In the last 10 years, one of the biggest changes in the banking industry has been the improved strength of capital ratios and bank balance sheets. However, in western banks, BitMEX points out a steep decline in total asset in aggregate. The report says, “In our view, financial leverage is one of the primary drivers of financial risk. The epicenter of risk in the financial system appears to have shifted since 2008. In 2008, the risk was caused by leverage in the banking system and the interrelationships between this and the securitization of the mortgage market. Today, the equivalent risk is leverage in the asset management industry and in particular the corporate debt sector, driven by the deceptively low volatility environment.”
The leverage and transparency of the asset management industry is “far more opaque,” says the report. There is no way to truly figure out the leverage that this industry has, or so there can’t be any prediction of the timing of a financial crisis through that leverage. The report references an article from the 2015 Bank of International Settlement (BIS) report entitled “Leverage on the buy side.”

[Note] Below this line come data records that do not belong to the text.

Relaxed structures: Fm-3m KH(100) on I4/mmm Sr2TiO4(001)

1 cell of KH(100) on 1 of Sr2TiO4(001), with [01-1] along [010]; the film is strained by −2.4% and −2.4% in the plane and +0.5% along its normal. The learned potential PET-MAD placed the film on the substrate, for up to three pairs of terminations. DFT then relaxed up to 6 Å on each side of the interface, with the rest of the substrate held and the rest of the film rigid, and the same atoms of each slab alone.

The interface (7 H, 7 K, 12 O, 6 Sr and 3 Ti atoms), relaxed in r2SCAN+rVV10:
35
Lattice="3.8813 0 0 0 3.8813 0 0 0 50.4" pbc="T T F"
O 3.874 3.88 7.202
Sr 1.946 1.946 7.369
Ti 0.002 0.004 9.142
O 1.937 0.001 9.156
O 3.878 1.942 9.154
Sr 1.942 1.944 11.001
O 3.876 0.001 11.155
O 1.941 1.941 13.468
Sr 0 0 13.627
O 1.941 0 15.458
O 0 1.941 15.458
Ti 1.941 1.941 15.458
Sr 0 0 17.289
O 1.941 1.941 17.448
O 0.002 3.88 19.752
Sr 1.943 1.942 19.908
Ti 0.003 0.001 21.749
O 0.003 1.939 21.746
O 1.944 3.88 21.746
Sr 1.944 1.942 23.55
O 0.003 3.879 23.709
H 1.946 1.94 26.208
K 0.006 3.881 26.298
H 0.007 0 29.122
K 1.947 1.94 29.097
K 0.006 0.002 31.932
H 1.947 1.943 31.932
H 0.006 0.002 34.759
K 1.947 1.943 34.759
K 0.006 0.002 37.586
H 1.947 1.943 37.586
H 0.008 0.01 40.395
K 1.952 1.948 40.395
K 0.005 0.004 43.234
H 1.939 1.944 43.181

The strained slab of Fm-3m KH(100) alone (7 H and 7 K atoms), relaxed in r2SCAN+rVV10:
14
Lattice="3.8813 0 0 0 3.8813 0 0 0 30.24" pbc="T T F"
K 3.874 0.02 6.641
H 1.925 1.963 6.702
H 3.874 0.018 9.49
K 1.94 1.957 9.494
K 0.007 0.006 12.297
H 1.948 1.946 12.297
H 0.007 0.006 15.124
K 1.948 1.946 15.124
K 0.007 0.006 17.951
H 1.948 1.946 17.951
H 0.009 0.014 20.761
K 1.953 1.952 20.76
H 1.94 1.948 23.546
K 0.006 0.007 23.599

Relaxed crystal structures

CsNi2Se2 (Cmmm), relaxed in r2SCAN:
{"group": "Cmmm", "cell": {"a": 5.688, "b": 14.355, "c": 5.751}, "sites": [["Cs", "2a", 0, 0, 0], ["Cs", "2c", 0.5, 0, 0.5], ["Ni", "8m", 0.25, 0.25, 0.2303], ["Se", "4i", 0, 0.3468, 0], ["Se", "4j", 0, 0.1675, 0.5]]}

KNi2Se2 (I4/mmm), relaxed in PBEsol:
{"group": "I4/mmm", "cell": {"a": 3.875, "c": 12.777}, "sites": [["K", "2a", 0, 0, 0], ["Ni", "4d", 0, 0.5, 0.25], ["Se", "4e", 0, 0, 0.3532]]}
Relaxed structures: C2/c Y2GeO5(20-1) on Cmce P(010)

1 cell of Y2GeO5(20-1) on 4 of P(010), with [010] along [100]; the film is strained by −0.9% and −3.4% in the plane and +1.5% along its normal. The learned potential PET-MAD placed the film on the substrate, for up to three pairs of terminations. DFT then relaxed up to 6 Å on each side of the interface, with the rest of the substrate held and the rest of the film rigid, and the same atoms of each slab alone.

The strained slab of C2/c Y2GeO5(20-1) alone (10 Ge, 50 O and 20 Y atoms), relaxed in r2SCAN+rVV10:
80
Lattice="-6.5743 0 0 -3.2871 -8.9673 0 0 0 32" pbc="T T F"
O -4.059 -3.612 6.924
O -7.958 -8.637 7.668
Y -5.868 -8.089 8.002
O -4.632 -6.202 8.065
Ge -3.587 -4.748 8.108
O -2.586 -1.379 8.072
Y -4.681 -1.853 8.176
O -6.716 -2.757 8.541
O -2.017 -5.343 8.646
O -4.128 -8.883 9.13
Y -6.387 -4.864 9.239
Ge -1.285 -1.621 9.206
Y -8.943 -7.608 9.296
O -4.236 -3.959 9.601
O -6.742 -7.093 9.688
O -5.121 -0.8 10.196
O -1.855 -2.171 10.741
O -6.947 -4.736 11.276
Y -2.679 -4.216 11.447
O -8.923 -6.757 11.572
Y -6.679 -6.97 11.904
Ge -4.953 -1.195 11.864
O -4.755 -8.1 12.067
O -4.192 -2.724 12.265
O -4.384 -5.383 12.495
O -3.917 -0.036 12.64
Ge -3.658 -6.956 12.775
Y -1.964 -1.186 12.787
O -6.301 -1.369 12.983
Y -6.011 -3.89 13.131
O -1.712 -3.409 13.33
O -6.6 -6.002 13.907
O -3.317 -7.412 14.402
O -1.714 -1.036 14.979
Y -6.013 -0.555 15.18
O -6.31 -3.073 15.33
Ge -6.949 -6.456 15.533
Y -1.97 -3.258 15.52
O -3.928 -4.412 15.661
O -7.648 -8.041 15.808
O -4.275 -1.678 16.189
O -8.001 -5.308 16.328
Y -3.38 -6.458 16.475
Ge -4.974 -3.263 16.463
O -5.618 -6.646 16.671
Y -2.621 -0.194 16.819
O -3.633 -8.678 17.017
O -2.03 -2.306 17.595
O -5.313 -3.717 18.09
O -3.631 -6.309 18.668
Y -5.906 -5.829 18.867
O -5.609 -8.345 19.018
Y -3.375 -8.53 19.208
Ge -1.682 -2.761 19.221
O -4.704 -0.714 19.351
O -7.561 -4.347 19.492
O -7.723 -7 19.735
O -7.152 -1.622 19.918
Ge -6.959 -8.524 20.14
Y -5.228 -2.745 20.1
O -2.988 -2.947 20.431
Y -2.664 -5.508 20.562
O -4.974 -4.981 20.72
O -3.48 -7.551 21.256
O -6.79 -8.918 21.805
O -5.169 -2.632 22.315
O -7.693 -5.761 22.411
Y -2.966 -2.107 22.718
Ge -4.062 -8.099 22.791
Y -5.538 -4.858 22.762
O -1.197 -0.841 22.84
O -5.208 -6.966 23.45
O -3.34 -4.376 23.37
Y -7.255 -7.85 23.817
O -9.351 -8.337 23.945
Ge -8.344 -4.966 23.907
O -7.3 -3.511 23.935
Y -6.048 -1.631 23.993
O -3.959 -1.065 24.333
O -7.869 -6.104 25.089
Relaxed structures: BaNiS2

Films of BaNiS2 were cut with (001) or (100) faces. Each has the bulk's composition, and bare surfaces. The in-plane lattice was held at the bulk's, and all atoms relaxed.

BaNiS2 (P4/nmm), relaxed in LDA (SIESTA):
{"group": "P4/nmm", "origin": 2, "cell": {"a": 4.312, "c": 8.696}, "sites": [["Ba", "2c", 0.25, 0.25, 0.2017], ["Ni", "2c", 0.25, 0.25, 0.5881], ["S", "2b", 0.25, 0.75, 0.5], ["S", "2c", 0.25, 0.25, 0.8468]]}

The (001) surface of BaNiS2 (P4/nmm), 8.8 Å film, relaxed in PBEsol (GPAW):
8
Lattice="4.35 0 0 0 4.35 0 0 0 19.0487" pbc="T T F"
S 2.175 0 6.49
Ba 0 2.175 6.954
Ni 2.175 0 8.758
S 0 0 9.524
S 2.175 2.175 9.524
Ni 0 2.175 10.29
Ba 2.175 0 12.094
S 0 2.175 12.559

The (001) surface of BaNiS2 (P4/nmm), 8.8 Å film, relaxed in LDA (SIESTA):
8
Lattice="4.312 0 0 0 4.312 0 0 0 19.0487" pbc="T T F"
S 2.156 0 6.501
Ba 0 2.156 6.996
Ni 2.156 0 8.755
S 0 0 9.524
S 2.156 2.156 9.524
Ni 0 2.156 10.294
Ba 2.156 0 12.053
S 0 2.156 12.548

The (100) surface of BaNiS2 (P4/nmm), 10.8 Å film, relaxed in PBEsol (GPAW):
20
Lattice="4.35 0 0 0 8.7898 0 0 0 21.6772" pbc="T T F"
S 2.175 1.369 6.401
S 0 4.377 6.579
Ba 2.175 7.041 6.607
Ni 2.175 3.522 6.72
Ba 0 1.767 8.604
S 0 7.445 8.613
S 2.175 4.478 8.714
Ni 0 5.156 8.708
S 2.175 1.365 10.839
Ni 2.175 3.622 10.839
S 0 4.378 10.839
Ba 2.175 7.06 10.839
S 2.175 4.478 12.963
Ni 0 5.156 12.97
Ba 0 1.767 13.073
S 0 7.445 13.065
Ni 2.175 3.522 14.957
S 0 4.377 15.098
Ba 2.175 7.041 15.07
S 2.175 1.369 15.276

The (100) surface of BaNiS2 (P4/nmm), 10.8 Å film, relaxed in LDA (SIESTA):
20
Lattice="4.312 0 0 0 8.6947 0 0 0 21.6772" pbc="T T F"
S 2.156 1.342 6.453
S 0 4.349 6.584
Ba 2.156 6.948 6.647
Ni 2.156 3.493 6.742
Ba 0 1.763 8.631
S 0 7.381 8.638
S 2.156 4.419 8.734
Ni 0 5.111 8.717
S 2.156 1.325 10.839
Ni 2.156 3.566 10.839
S 0 4.331 10.839
Ba 2.156 6.959 10.839
S 2.156 4.419 12.943
Ba 0 1.763 13.047
Ni 0 5.111 12.96
S 0 7.381 13.039
Ni 2.156 3.493 14.935
Ba 2.156 6.948 15.03
S 0 4.349 15.093
S 2.156 1.342 15.224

In the report, the writers point out how substantial of a role that leverage played in the global financial crisis 11 years ago. However, to remedy these problems, the BIS report discusses how asset managers “have quickly increased their footprint in global financing, helped by the sharp retrenchment of banks nursing their balance sheets back to health. Balance sheet information for investment funds is much less readily available than for highly regulated banks.” The report continues, pointing out that the varying leverage for the “buy side” (asset managers) is substantial, though it “seems to vary considerably depending on the type of fund.”
The traditional financial system obviously finds more necessity in banks, rather than asset managers. Even with new pressure from the economy, both retail and corporate deposits should not have to worry, which will hopefully mean a less significant crisis than what the public experienced last time. The report adds, “However, critically, the potential for government intervention to mitigate the impacts of the crisis may be more limited than in 2008.”
Finally, in the last paragraph of the report, BitMEX returns to the original question – when will this crisis happen? As if there could be any other answer, they “obviously do not know.” They comment that all of the charts included in their report shows that there are problems, but there’s no indication that a crisis is imminent or years from now. Profiting from these events is even more difficult.
The company concludes, “Maybe one could construct a portfolio of VIX calls, long dated corporate bond ETF puts, index-linked government bonds, hedge funds specializing in volatility, gold and maybe to a lesser extent, even Bitcoin. Again, although one cannot know when these events will occur, perhaps now is a time to adjust one’s investment portfolio.”